I don’t like what  George Zimmerman did, and I hate that  Trayvon Martin is dead. But I also can understand why Zimmerman was suspicious and why he thought Martin was wearing a uniform we all recognize. I don’t know whether Zimmerman is a racist. But I’m tired of politicians and others  who have donned hoodies in solidarity with Martin and who essentially suggest that, for recognizing the reality of urban crime in the United States, I am a racist. The hoodie blinds them as much as it did Zimmerman.

A “uniform we all recognize.” “We all.” “We.” Richard Cohen speaks for us all. Or “us” “all.” That one incredibly dumb assertion, stated with perfect idiotic certainty in the first-person plural, is exactly the sort of thing that makes Richard Cohen America’s worst columnist on America’s worst opinion page.

In the world outside Cohen’s tiny Boomer rich guy bubble, “a hoodie” is worn by… nearly all young people and plenty of not-so-young people. To call a hoodie part of a (universally recognized!) “uniform” of Dangerous Black Thuggishness makes about as much sense as invoking high-tops or baseball caps. It is the “uniform” of youth. But then, to Richard Cohen, youth plus blackness makes probable cause.

Throughout much of the column, Cohen, play-acting at being a brave speaker of uncomfortable truths, keeps claiming that no one in America is willing to broach the topic of Black Criminals.
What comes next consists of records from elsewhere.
DFT results

monoclinic Rb2AgPO4 [P2_1/m, No. 11], at 6 GPa | PBEsol | V/N 14.8 Å³ per atom
tetragonal TiVCu3Cd3 [P4mm, No. 99], on the lattice of TiVCu3In3 | PBEsol | mean distance to the closest neighbouring atom 2.626 Å | ⟨dNN⟩ (Cd site, 13-fold coordination) 2.967 Å
trigonal MoSi2C3 [P3m1, No. 156] | PET-MAD-S 1.6 (machine-learned potential) | enthalpy of formation 0.03 eV per atom
tetragonal La2CoHfO6 [P4/mmm, No. 123] | AM05 | average DOS within approximately ±0.2 eV of the Fermi level 0.176 states/eV per atom | spin polarisation in the vicinity of the Fermi level -20.45 % | maximum site-projected spin moment 0.430 Bohr magnetons
GeMo3C3Sn [P3m1], at 10 GPa | PBE | lattice parameter a 3.432 Å | c 11.52 Å | calculated density 7.281 g/cm^3 | mean distance to the closest neighbouring atom 2.068 Å | minimum first-shell distance around C 1.949 Å | maximum distance from C to its first-shell neighbors 2.204 Å
cubic BN [Fm-3m, No. 225] | LDA (VWN) (remark: doubtful: it includes the strain energy of another functional's geometry) | energy per atom referenced to the P-6m2 structure 1665 meV per atom
monoclinic HfZr2Ti3N6 [Cm, No. 8], +1.5% biaxial strain in the (001) plane | r²SCAN | maximum distance from N to its first-shell neighbors 2.306 Å | lattice strain perpendicular to the (001) planes -0.804 %
orthorhombic InGaAlN3 [Imm2, No. 44], +3.6% biaxial strain in the (001) plane | PET-OMat-S (machine-learned potential) | strain energy per atom 19.59 meV per atom | average in-plane stress (tensile positive) 6.645 GPa
rhombohedral Pt3NiAl4 [R3, No. 146] | PBE | computed electronic band gap 0.00 eV
NiAs-type ScTe [P6_3/mmc, No. 194], +2% biaxial strain in the (0001) plane | PBE (remark: without LO-TO splitting) | ω_max(Γ) 210 cm⁻¹
Ba2BiSbO6 [Fm-3m], -1.2% biaxial strain in the (001) plane | PBEsol+D3 (remark: doubtful) | hole eff. mass (directional harmonic avg.) 0.669 m_e
Sr2InCrO5 [Ima2] | PBE+U | enthalpy of formation -2.60 eV per atom
Ba2GaTaO6 [P4/mmm] | PBE (remark: doubtful) | hole eff. mass (directional harmonic avg.) 1.480 m_e
monoclinic ordered In0.5Ga1.5O3 [Cm, No. 8], at 6 GPa | PBEsol | average electron effective mass 0.21 m_e
orthorhombic PbTiCSn [Pmm2, No. 25], at 1 GPa | PBE+D3(BJ) | maximum distance from Sn to its first-shell neighbors 2.145 Å | volumetric strain -1.423 %
orthorhombic SnCSi2O8 [Imm2, No. 44] | PBEsol (remark: doubtful) | hole eff. mass (directional harmonic avg.) 1.691 m_e
monoclinic AlV3O6 [Pm, No. 6] | PBEsol | average DOS within approximately ±0.2 eV of the Fermi level 0.521 states/eV per atom | spin polarisation in the vicinity of the Fermi level 65.17 % | maximum site-projected spin moment 2.054 Bohr magnetons
rhombohedral Ca3BN2Br3 [R32, No. 155], +1% biaxial strain in the (0001) plane | PET-MAD-S 1.6 (machine-learned potential) | V/N 25.2 Å³ per atom
tetragonal KMgScN2 [P-4m2, No. 115], +2.4% uniaxial strain along [001], other dimensions held | PBE0+D3(BJ)-ATM | computed lowest direct band-gap energy E_dir 4.079 eV
thortveitite-type In2Si2O7, +1.5% biaxial strain in the (100) plane | PET-OMat-S (machine-learned potential) | V/N 12.6 Å³ per atom [experimental value: unstrained In2Si2O7 (C2/m): volume 11.89 Å³/atom (300 K, diffraction)]
orthorhombic NbWGeSi3 [Amm2, No. 38], +2.4% biaxial strain in the (100) plane | PET-OMat-S (machine-learned potential) | strain energy per atom 23.42 meV per atom | average in-plane stress (tensile positive) 9.947 GPa
tetragonal MoSiC2 [P-4m2, No. 115] | PET-MAD-S 1.6 (machine-learned potential) | VRH shear modulus G 56.07 GPa | Young's modulus E in the Hill approximation 153.3 GPa | stiffness matrix element C11 272.9 GPa | stiffness matrix element C12 125.2 GPa | stiffness matrix element C13 169.7 GPa | stiffness matrix element C33 260.3 GPa
orthorhombic Sr2HfTiO6 [Amm2, No. 38] | r²SCAN (remark: doubtful) | minimum first-shell distance around Ti 1.856 Å
Ge4SSe3 [Pm], +0.5% biaxial strain in the (001) plane | rev-vdW-DF2 | computed lowest direct band-gap energy E_dir 1.031 eV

Where is the politician who will own up to the painful complexity of the problem and acknowledge the widespread fear of crime committed by young black males? This does not mean that raw racism has disappeared, and some judgments are not the product of invidious stereotyping. It does mean, though, that the public knows young black males commit a disproportionate amount of crime. In New York City, blacks make up a quarter of the population, yet they represent  78 percent of all shooting suspects — almost all of them young men. We know them from the nightly news.

And, obviously, the nightly news has no ingrained bias in favor of fear-mongering and sensationalist coverage of crime.

That statistic is the only one in the column. Left out are numbers indicating current crime rates, the historical trend of crime rates, the probability of any given person, or any given wealthy white person, becoming a victim of violent crime, the percentage of crimes committed by black men in Sanford, Florida, or really any number at all that would’ve provided more enlightening context than “number of black shooting suspects in New York City.”  Political scientist Jamie Chandler says “Cohen should be embarrassed by his innumeracy,” but Cohen does not embarrass easy.